§ **What you should do**
The complete listing below should be transcribed precisely.

*** Recorded data Section Begins ***

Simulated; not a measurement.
{"formula": "Sc2WO6", "space_group": "P321", "property": "quasiparticle band gap", "method": {"name": "G₀W₀ from r²SCAN, without phonons or spin–orbit coupling, but for the values that name the coupling", "program": "dft", "known_error": "In our tests on 47 oxides of early transition metals, G₀W₀ from r²SCAN was nearly always too wide: by 0.3 eV on average against ten band gaps, and by 1.2 against 37 edges of absorption. With Ti, V or Cr that is probably partly because our basis is incomplete."}, "notes": ["For the gap with spin–orbit coupling, each band edge is moved as the coupling moves it in r²SCAN.", "Excitons absorb light below this gap: by some tens of meV in a covalent semiconductor, by up to several tenths of an eV in an oxide, and by 1 to 4 eV where molecular ions or separate groups, such as NO₂⁻ or VO₄³⁻, hold them.", "The DFT code gives the quasiparticle levels, and our own scripts extrapolate them in plane waves and k-points and interpolate them onto a denser mesh of k-points."], "structure": {"cell": {"a": 8.737, "c": 4.773}, "sites": [["Sc", "3e", 0.3665, 0, 0], ["Sc", "3f", 0.7027, 0, 0.5], ["W", "1a", 0, 0, 0], ["W", "2d", "1/3", "2/3", 0.4995], ["O", "6g", 0.0891, 0.2094, 0.2226], ["O", "6g", 0.1245, 0.5805, 0.2746], ["O", "6g", 0.2229, 0.4568, 0.7248]], "relaxed_in": "r²SCAN", "starting_structure": "a guess, made by putting other elements into another crystal's structure, and relaxing or resizing it with learned potentials"}, "values": {"band_gap_eV": 4.84, "gap_type": "indirect", "valence_top_at": "A", "conduction_bottom_at": "Γ", "least_direct_gap_eV": 4.96, "least_direct_gap_at": "Γ", "numerical_error_eV": 0.07, "quasiparticle_weight_at_valence_top": 0.74, "quasiparticle_weight_at_conduction_bottom": 0.79, "gap_between_the_same_states_in_r²SCAN_eV": 3.5, "gap_between_the_same_states_with_bare_exchange_eV": 13.9, "band_gap_with_spin_orbit_eV": 4.78, "least_direct_gap_with_spin_orbit_eV": 4.89}, "ground_state": {"method": "r²SCAN", "program": "dft", "energy_above_hull_meV_per_atom": 0, "band_gap_eV": 3.49, "band_gap_with_spin_orbit_eV": 3.44, "magnetic_order": "none"}, "notes_on_the_results": {"notes": ["On 18 k-points, with the screening and the empty bands cut off at 100 eV, G₀W₀'s gap is an unconverged 4.66 eV. Extrapolating the mesh, from 9 and 18 points, changes that by 0.00 eV. Extrapolating the basis, by runs with harder PAW files and cutoffs of up to 260 eV on a coarser mesh, and by a remainder that is fitted to higher cutoffs in small cells, changes it by +0.17 eV. The numerical error is about ±0.07 eV, mostly from the basis."]}, "run_times": {"this_property": ["G₀W₀@r²SCAN quasiparticle energies with their ground state, 4 runs (27 atoms): from 19 s (2 k-points, 825 bands, 100 eV screening cutoff) to 1.7 min (2 k-points, 1,648 bands, 165 eV screening cutoff) on 4 vCPUs (AMD EPYC), summing to 4.2 min.", "G₀W₀@r²SCAN quasiparticle energies with their ground state, 2 runs (27 atoms): 51 s (18 k-points, 825 bands, 100 eV screening cutoff) and 94 s (2 k-points, 3,133 bands, 260 eV screening cutoff) on 16 vCPUs (AMD EPYC).", "r²SCAN single point with band energies, 2 runs (27 atoms, 36 k-points): 16 s (bands at 3 k-points) and 18 s (bands at 5 k-points) on 4 vCPUs (AMD EPYC).", "r²SCAN+SOC single point with band energies (27 atoms, 36 k-points, with a search for the band edges over many further k-points): 27 s on 16 vCPUs (AMD EPYC).", "Together these used 65 vCPU-minutes."]}}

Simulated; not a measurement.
{"formula": "Tl4MnBr6", "space_group": "P4/mnc", "property": "magnetic ground state among collinear orders", "method": {"name": "r²SCAN+U+rVV10 (U = 1.7 eV on Mn)", "program": "dft", "known_error": "On oxides and halides with a U in our tests, it told rightly whether a magnet has a net moment or is an antiferromagnet in 158 of 184, missed measured ordered moments by 0.3 μB on average, and gave an order to 10 of 11 that really have none. Its competing phases and elements may have used any of our builds. Put on one zero, their energies agreed within 0.13 meV per atom in nine of ten, but about one magnetic run in fifty ended in another state."}, "notes": ["The moments are spins alone, and a site's is that within a sphere whose radius is about 0.4 of its atom's shortest bond.", "The values with spin–orbit coupling rest on a further run, with no atom moved and the spins started along c. All the others leave it out.", "In our tests on five chlorides and bromides, the gap in r²SCAN with a U was up to 1.5 eV too narrow.", "With spin–orbit coupling a gap in r²SCAN+U+rVV10 is usually too narrow, so it needn't be nearer the real one than the gap without."], "caution": "Some of these results are doubtful; see the notes after them.", "structure": {"cell": {"a": 8.547, "c": 9.262}, "sites": [["Tl", "8g", 0.1458, 0.6458, 0.25], ["Mn", "2a", 0, 0, 0], ["Br", "4e", 0, 0, 0.2842], ["Br", "8h", 0.1377, 0.2951, 0]], "relaxed_in": "r²SCAN+U+rVV10 (U = 1.7 eV on Mn)", "starting_structure": "a calculated one from the Alexandria database"}, "values": {"magnetic_order": "antiferromagnetic", "kind_of_order_is_decided_in_this_method": true, "net_moment_μB_per_formula_unit": 0.0, "site_moments_μB": {"Mn": [4.53, -4.53]}, "with_spin_orbit": {"sizes_of_spin_moments_μB": {"Mn": 4.53}}, "without_it_on_the_same_k_points": {"sizes_of_spin_moments_μB": {"Mn": 4.54}}, "list_of_orders": [{"order": "the ground state's order (spins opposed in all of the Mn–Mn pairs at 7.61 Å)", "energy_meV_per_magnetic_atom": -0.7}, {"order": "spins opposed in half of the Mn–Mn pairs at 7.61 Å", "energy_meV_per_magnetic_atom": -0.5}, {"order": "parallel spins", "energy_meV_per_magnetic_atom": 0}]}, "ground_state": {"method": "r²SCAN+U+rVV10", "program": "dft", "energy_above_hull_meV_per_atom": 2}, "notes_on_the_results": {"notes": ["By their coarse meshes of k-points, the list's energies can be several meV off.", "Spins are opposed in all of the Mn–Mn pairs at 7.61 Å and in none at 8.55 Å. The spins form alternating (001) layers, 4.6 Å apart. With its spins parallel, the net moment is 5.00 μB per formula unit, which counts the spin outside the spheres too. The spins lie 7.6 Å or more apart and hardly couple, so they would be paramagnetic at all but the lowest temperatures.", "This is the lowest state found from three collinear starts. The list's distances and energies, per Mn, are from rougher runs with fewer k-points, on the structure relaxed from parallel spins. With the full k-points, and relaxed only where that promised a gain, this state lies 0.7 meV per Mn below parallel spins. Relaxing this order promised next to no gain, so its structure is the one to which the parallel start relaxed."]}}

*** Recorded data Section Ends ***

§ **Response area**
Simulated; not a measurement.
{"formula": "Sc2WO6", "space_group": "P321", "property": "quasiparticle band gap", "method": {"name": "G₀W₀ from r²SCAN, without phonons or spin–orbit coupling, but for the values that name the coupling", "program": "dft", "known_error": "In our tests on 47 oxides of early transition metals, G₀W₀ from r²SCAN was nearly always too wide: by 0.3 eV on average against ten band gaps, and by 1.2 against 37 edges of absorption. With Ti, V or Cr that is probably partly because our basis is incomplete."}, "notes": ["For the gap with spin–orbit coupling, each band edge is moved as the coupling moves it in r²SCAN.", "Excitons absorb light below this gap: by some tens of meV in a covalent semiconductor, by up to several tenths of an eV in an oxide, and by 1 to 4 eV where molecular ions or separate groups, such as NO₂⁻ or VO₄³⁻, hold them.", "The DFT code gives the quasiparticle levels, and our own scripts extrapolate them in plane waves and k-points and interpolate them onto a denser mesh of k-points."], "structure": {"cell": {"a": 8.737, "c": 4.773}, "sites": [["Sc", "3e", 0.3665, 0, 0], ["Sc", "3f", 0.7027, 0, 0.5], ["W", "1a", 0, 0, 0], ["W", "2d", "1/3", "2/3", 0.4995], ["O", "6g", 0.0891, 0.2094, 0.2226], ["O", "6g", 0.1245, 0.5805, 0.2746], ["O", "6g", 0.2229, 0.4568, 0.7248]], "relaxed_in": "r²SCAN", "starting_structure": "a guess, made by putting other elements into another crystal's structure, and relaxing or resizing it with learned potentials"}, "values": {"band_gap_eV": 4.84, "gap_type": "indirect", "valence_top_at": "A", "conduction_bottom_at": "Γ", "least_direct_gap_eV": 4.96, "least_direct_gap_at": "Γ", "numerical_error_eV": 0.07, "quasiparticle_weight_at_valence_top": 0.74, "quasiparticle_weight_at_conduction_bottom": 0.79, "gap_between_the_same_states_in_r²SCAN_eV": 3.5, "gap_between_the_same_states_with_bare_exchange_eV": 13.9, "band_gap_with_spin_orbit_eV": 4.78, "least_direct_gap_with_spin_orbit_eV": 4.89}, "ground_state": {"method": "r²SCAN", "program": "dft", "energy_above_hull_meV_per_atom": 0, "band_gap_eV": 3.49, "band_gap_with_spin_orbit_eV": 3.44, "magnetic_order": "none"}, "notes_on_the_results": {"notes": ["On 18 k-points, with the screening and the empty bands cut off at 100 eV, G₀W₀'s gap is an unconverged 4.66 eV. Extrapolating the mesh, from 9 and 18 points, changes that by 0.00 eV. Extrapolating the basis, by runs with harder PAW files and cutoffs of up to 260 eV on a coarser mesh, and by a remainder that is fitted to higher cutoffs in small cells, changes it by +0.17 eV. The numerical error is about ±0.07 eV, mostly from the basis."]}, "run_times": {"this_property": ["G₀W₀@r²SCAN quasiparticle energies with their ground state, 4 runs (27 atoms): from 19 s (2 k-points, 825 bands, 100 eV screening cutoff) to 1.7 min (2 k-points, 1,648 bands, 165 eV screening cutoff) on 4 vCPUs (AMD EPYC), summing to 4.2 min.", "G₀W₀@r²SCAN quasiparticle energies with their ground state, 2 runs (27 atoms): 51 s (18 k-points, 825 bands, 100 eV screening cutoff) and 94 s (2 k-points, 3,133 bands, 260 eV screening cutoff) on 16 vCPUs (AMD EPYC).", "r²SCAN single point with band energies, 2 runs (27 atoms, 36 k-points): 16 s (bands at 3 k-points) and 18 s (bands at 5 k-points) on 4 vCPUs (AMD EPYC).", "r²SCAN+SOC single point with band energies (27 atoms, 36 k-points, with a search for the band edges over many further k-points): 27 s on 16 vCPUs (AMD EPYC).", "Together these used 65 vCPU-minutes."]}}

Simulated; not a measurement.
{"formula": "Tl4MnBr6", "space_group": "P4/mnc", "property": "magnetic ground state among collinear orders", "method": {"name": "r²SCAN+U+rVV10 (U = 1.7 eV on Mn)", "program": "dft", "known_error": "On oxides and halides with a U in our tests, it told rightly whether a magnet has a net moment or is an antiferromagnet in 158 of 184, missed measured ordered moments by 0.3 μB on average, and gave an order to 10 of 11 that really have none. Its competing phases and elements may have used any of our builds. Put on one zero, their energies agreed within 0.13 meV per atom in nine of ten, but about one magnetic run in fifty ended in another state."}, "notes": ["The moments are spins alone, and a site's is that within a sphere whose radius is about 0.4 of its atom's shortest bond.", "The values with spin–orbit coupling rest on a further run, with no atom moved and the spins started along c. All the others leave it out.", "In our tests on five chlorides and bromides, the gap in r²SCAN with a U was up to 1.5 eV too narrow.", "With spin–orbit coupling a gap in r²SCAN+U+rVV10 is usually too narrow, so it needn't be nearer the real one than the gap without."], "caution": "Some of these results are doubtful; see the notes after them.", "structure": {"cell": {"a": 8.547, "c": 9.262}, "sites": [["Tl", "8g", 0.1458, 0.6458, 0.25], ["Mn", "2a", 0, 0, 0], ["Br", "4e", 0, 0, 0.2842], ["Br", "8h", 0.1377, 0.2951, 0]], "relaxed_in": "r²SCAN+U+rVV10 (U = 1.7 eV on Mn)", "starting_structure": "a calculated one from the Alexandria database"}, "values": {"magnetic_order": "antiferromagnetic", "kind_of_order_is_decided_in_this_method": true, "net_moment_μB_per_formula_unit": 0.0, "site_moments_μB": {"Mn": [4.53, -4.53]}, "with_spin_orbit": {"sizes_of_spin_moments_μB": {"Mn": 4.53}}, "without_it_on_the_same_k_points": {"sizes_of_spin_moments_μB": {"Mn": 4.54}}, "list_of_orders": [{"order": "the ground state's order (spins opposed in all of the Mn–Mn pairs at 7.61 Å)", "energy_meV_per_magnetic_atom": -0.7}, {"order": "spins opposed in half of the Mn–Mn pairs at 7.61 Å", "energy_meV_per_magnetic_atom": -0.5}, {"order": "parallel spins", "energy_meV_per_magnetic_atom": 0}]}, "ground_state": {"method": "r²SCAN+U+rVV10", "program": "dft", "energy_above_hull_meV_per_atom": 2}, "notes_on_the_results": {"notes": ["By their coarse meshes of k-points, the list's energies can be several meV off.", "Spins are opposed in all of the Mn–Mn pairs at 7.61 Å and in none at 8.55 Å. The spins form alternating (001) layers, 4.6 Å apart. With its spins parallel, the net moment is 5.00 μB per formula unit, which counts the spin outside the spheres too. The spins lie 7.6 Å or more apart and hardly couple, so they would be paramagnetic at all but the lowest temperatures.", "This is the lowest state found from three collinear starts. The list's distances and energies, per Mn, are from rougher runs with fewer k-points, on the structure relaxed from parallel spins. With the full k-points, and relaxed only where that promised a gain, this state lies 0.7 meV per Mn below parallel spins. Relaxing this order promised next to no gain, so its structure is the one to which the parallel start relaxed."]}}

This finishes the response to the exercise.